EXERCISE: Answer with the exact lines of the following material from the one containing "HSE | - | 5.83 |" through the one containing "state | 9.39 |", both end lines included.

^^^^^^^^^^^^^^^^

Calculated properties

compound  symmetry  method  bulk modulus [GPa]  lab value
Cd1 In1 Sb1 Te1  Pmn2_1, No. 31  r2SCAN+rVV10  44  -
Cs1 In14 Ni12 Rb1  P2/m, No. 10  r2SCAN+rVV10  47  -
Cu2 Li1 P1 S4  Pmn2_1, No. 31  DFT (r2SCAN)  64  -
Au1 S2 Tl1  P42_12, No. 90  DFT (r2SCAN)  28  -
Rb2CuCl3  Pnma  DFT (r2SCAN)  21  -
Ag2 O2 Sr1  I4_1/amd, No. 141  DFT (r2SCAN)  75  -
As1 Hf3 N3  R3m, No. 160  DFT (r2SCAN)  184  -
KMnW2O8  P-1  DFT (r2SCAN)  78  -
Ba3AcMnFeTi2O12  I41/amd  DFT (r2SCAN)  173  -
magnesium tantalate  P321, No. 150  DFT (r2SCAN)  154  MgTa2O6 (P42/mnm): bulk modulus = 205.8 GPa (powder, high-pressure synchrotron X-ray diffraction)
vanadium diarsenide  C2/m, No. 12  DFT (r2SCAN)  130  -
Al3 Cs1 Li2 Zn10  P-62m, No. 189  r2SCAN+rVV10  48  -
Hf1 La1 O6 Sc1 Sr1  Pc, No. 7  DFT (r2SCAN)  167  -
lead(IV) oxide  Pbca, No. 61  DFT (r2SCAN)  105  PbO2 (P42/mnm): bulk modulus = 170 GPa
NiCu2Be2  P4/mmm  DFT (r2SCAN)  168  -
C9 Zr10  C2/c, No. 15  DFT (r2SCAN)  207  -
Ca2 Mo2 O12 Rb1 Re1  C2/c, No. 15  DFT (r2SCAN)  53  -
Ca3HgZn2Al10Te20  P1  DFT (r2SCAN)  27  -
Al1 In1 O2  R-3m, No. 166  DFT (r2SCAN)  168  -
SrAl2C2  I4/mmm  DFT (r2SCAN)  97  -
Cr4 Fe2 O15  C2, No. 5  r2SCAN+U+rVV10  27  -
Al8 Mo11 N24 Re1  C2, No. 5  DFT (r2SCAN)  283  -
Ni6 Si6 Y1  P4/nbm, No. 125  DFT (r2SCAN)  164  -
Fe7 Pd3  P4/mmm, No. 123  DFT (r2SCAN)  170  -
First-principles data

crystal	symmetry	system	theory	result
Ta3Cr3C2N4	P3m1	-	TPSS	mean density of states in a window of roughly ±0.4 eV centred on E_F 0.451 states/eV per atom; spin polarization near the Fermi level 29.61 %; maximum spin magnetic moment on a single atom 2.759 μB
trigonal ordered Hf0.6Ti0.4Se1.8Te0.2	P3m1	P = 1.5 GPa	rev-vdW-DF2	relative change in volume ΔV/V_0 -4.350 %
cubic CoCu	Pm-3m	-	DFT (LDA)	mean density of states in a window of roughly ±0.2 eV centred on E_F 0.802 states/eV per atom; average v_F 3.299 10⁵ m/s; spin polarization near the Fermi level -74.29 %; maximum spin magnetic moment on a single atom 1.340 μB
rhombohedral Cd2BiSbO6	R-3	-	MACE-MPA-0 (machine-learned potential)	B_0 116 GPa
trigonal In2TiF6	P-3m1	+2.4% [1-100] uniaxial strain, lateral dimensions fixed	hybrid DFT (HSE06)	calculated lowest direct band-gap energy E_dir 3.673 eV; energy difference ΔE with respect to the unstrained lattice -0.437 meV per atom; uniaxial tensile stress (negative in compression) 0.111 GPa
orthorhombic Mg2BeS2Te	Cmc21	-	CAM-B3LYP	calculated band gap 6.77 eV
monoclinic Y4AuAsSe2	P2/m	uniaxial [010] strain of -0.8%	DFT (r2SCAN)	lattice parameter a 7.149 Å; b 4.024 Å; cell parameter along the c axis 7.233 Å; mass density 6.609 g/cm³; mean nearest-neighbor separation 2.894 Å; minimum first-shell coordination distance d_min of Au 2.893 Å
CsCaSbCl6	P312	+0.5% biaxial strain in the (0001) plane	hybrid DFT (HSE06)	(0001) out-of-plane strain -0.689 %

Computed values

MgBeSe$_{2}$ [Cm, #8], (010) slab, t$_{film}$ = 9.6 Å / r2SCAN+D3(BJ)-ATM / ionization energy: 6.2 eV
Cu$_{6}$Ru$_{6}$NbIr$_{3}$ [P3m1, #156] / r²SCAN / ρ$_{calc}$: 12.82 g/cm3 / average distance from each atom to its closest neighbor: 2.579 Å / a: 5.403 Å / lattice constant c: 8.490 Å / mean nearest-neighbour (NN) distance of iridium for a coordination number of 12: 2.678 Å / mean nearest-neighbour (NN) distance of niobium for a coordination number of 12: 2.686 Å
NaBi$_{2}$ [Fd-3m, #227] / r²SCAN / a: 9.376 Å
W2Cr2CN3 [P-6m2], Mo substituting for W, 25% Mo / BEEF-vdW / D(E) averaged from about 0.4 eV below to about 0.4 eV above E$_{F}$: 0.592 states/eV per atom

Simulation summary

dried amorphous SiO2 substrate with exposed, strained silicon sites and 1.4 × 10¹⁴ free OH groups per cm², C atom (bonded to 3 H and C; C-C 1.48 Å) of intact adsorbed acetone, coverage 0.69 × 10¹⁴ cm⁻²
functional: r²SCAN on r²SCAN+rVV10 geometries
remark: one small patch, and a learned potential made the glass; the surface is metastable, as it has a lower form; at best metastable, as a reacted form is lower
Bader charge of C (ground state): 0.07 e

Simulation summary

| Compound | Symmetry | Case | Functional | Remark | Ionization energy [eV] |
|---|---|---|---|---|---|
| Al3PAs2 | Imm2 | (010) surface, 11.9 Å film | PBE0@PBE | - | 6.19 |
| CaMg5Se6 (calcium magnesium selenide) | C2/m, no. 12 | (010) surface plane, 17.6-Å-thick slab | r²SCAN | - | 5.24 |
| CuBiO2 (copper bismuth oxide) | C2/m, no. 12 | (010) surface plane, 3.6-Å-thick slab | AM05 | - | 4.58 |
| AlIn2NP2(010) | Imm2, no. 44 | 9.8-Å-thick slab | r²SCAN+D3(BJ) | - | 4.63 |
| LiHTe(110) | Pmc21, no. 26 | 11.2-Å-thick slab | r²SCAN+D4 | - | 5.17 |
| Hg2CdSeTe2(010) | Cmc21, no. 36 | 11.7-Å-thick slab | GGA-PBEsol | - | 5.10 |
| Y2Ge3N4O3(100) | P-421m, no. 113 | 7.8-Å-thick slab | HSEsol | - | 5.28 |
| PdSnSe4 (palladium tin selenide) | - | neutral Se vacancy (VSe) (next to 2 Pd and 1 Sn) in a sheet, 36-site supercell | HSEsol | doubtful | 5.87 |
| ordered FrBr0.4I0.6(110) | C2/m, no. 12 | 20.3-Å-thick slab | GGA-PBEsol | - | 5.14 |
| BaV2F6 | P-31m | (11-20) surface, 11.0 Å film | GGA-PBEsol | not the ground state | 2.85 |
| BaSn2O3 | Imma | (001) surface, 5.1 Å film | HSE12 | - | 4.88 |
| Mo4S5Se2Te | - | neutral antisite Te on the Se sublattice (TeSe) (site 2 of 2) in a sheet, 36-site supercell | HSE | doubtful | 5.62 |
| CoSb2O3Br2 | - | 2D form | BEEF-vdW | - | 5.71 |
| CaSb2F12 | - | sheet | r²SCAN | - | 11.32 |
| InBiSb2Te6 | - | 2D form | HSE12 | doubtful | 5.45 |
| GaAl2Sb3 | Cc | (010) surface, 19.5 Å film | r²SCAN | - | 4.94 |
| ZrSnTe4 | Cmc21 | sheet, 1 layer | DFT-LDA | - | 4.79 |
| InZnAsSe(11-20) | R3m, no. 160 | 16.7-Å-thick slab | rVV10 | - | 5.19 |
| Al3GaN2P2(010) | Cm, no. 8 | 5.2-Å-thick slab | HSE | - | 5.83 |
| Cd3S2Se(010) | Fdd2, no. 43 | 18.8-Å-thick slab | DFT-LDA | - | 5.91 |
| Hf2ZrSn2S10 (hafnium zirconium tin sulfide) | Cm, no. 8 | 2D form, 2 ML | r²SCAN+rVV10 | - | 6.89 |
| ZrTeS4 | - | neutral antisite Zr on the Te sublattice (ZrTe) in a sheet, 36-site supercell | TM | - | 6.23 |
| CoAs2O6 | P-31m | (10-11) surface, 12.1 Å film | HISS | not the ground state | 9.39 |
| Ag2GeSSe2 | Cmc21 | (010) surface, 3.6 Å film | r²SCAN | - | 5.51 |
| ordered Si0.5Ge0.5(001) | P4122, no. 91 | 4.2-Å-thick slab passivated with hydrogen | optB86b-vdW | - | 5.60 |
| CdPb2SeTe2(110) | C2/m, no. 12 | 8.3-Å-thick slab | vdW-DF3-opt2 | - | 4.98 |
| LaHCl2 | R3m, no. 160 | 2D form, 1L | mTASK | - | 8.30 |
| MgGeF4 | P1, no. 1 | 2D form, 1L | DFT-LDA | - | 7.31 |
| CaHI (calcium hydride iodide) | P4/nmm, no. 129 | 2D form, 1L | HSE06+D3 | - | 7.14 |
| BaCuSF (barium copper sulfide fluoride) | - | (100) thin film, approx. thickness 8 Å, H instead of the outermost F | HSE | - | 4.35 |
| Na3VBr6 (sodium vanadium bromide) | C2, no. 5 | (100) surface plane, 6.7-Å-thick slab | r²SCAN | doubtful: the cells may differ in a second way, such as a distortion that only some of them made, so their differences needn't come from the stated change | 6.05 |
| YAgSe2 (yttrium silver selenide) | P-421m, no. 113 | (100) surface plane, 6.6-Å-thick slab | r²SCAN | - | 6.43 |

^^^^^^^^^^^^^^^^

YOUR RESPONSE:
| Al3GaN2P2(010) | Cm, no. 8 | 5.2-Å-thick slab | HSE | - | 5.83 |
| Cd3S2Se(010) | Fdd2, no. 43 | 18.8-Å-thick slab | DFT-LDA | - | 5.91 |
| Hf2ZrSn2S10 (hafnium zirconium tin sulfide) | Cm, no. 8 | 2D form, 2 ML | r²SCAN+rVV10 | - | 6.89 |
| ZrTeS4 | - | neutral antisite Zr on the Te sublattice (ZrTe) in a sheet, 36-site supercell | TM | - | 6.23 |
| CoAs2O6 | P-31m | (10-11) surface, 12.1 Å film | HISS | not the ground state | 9.39 |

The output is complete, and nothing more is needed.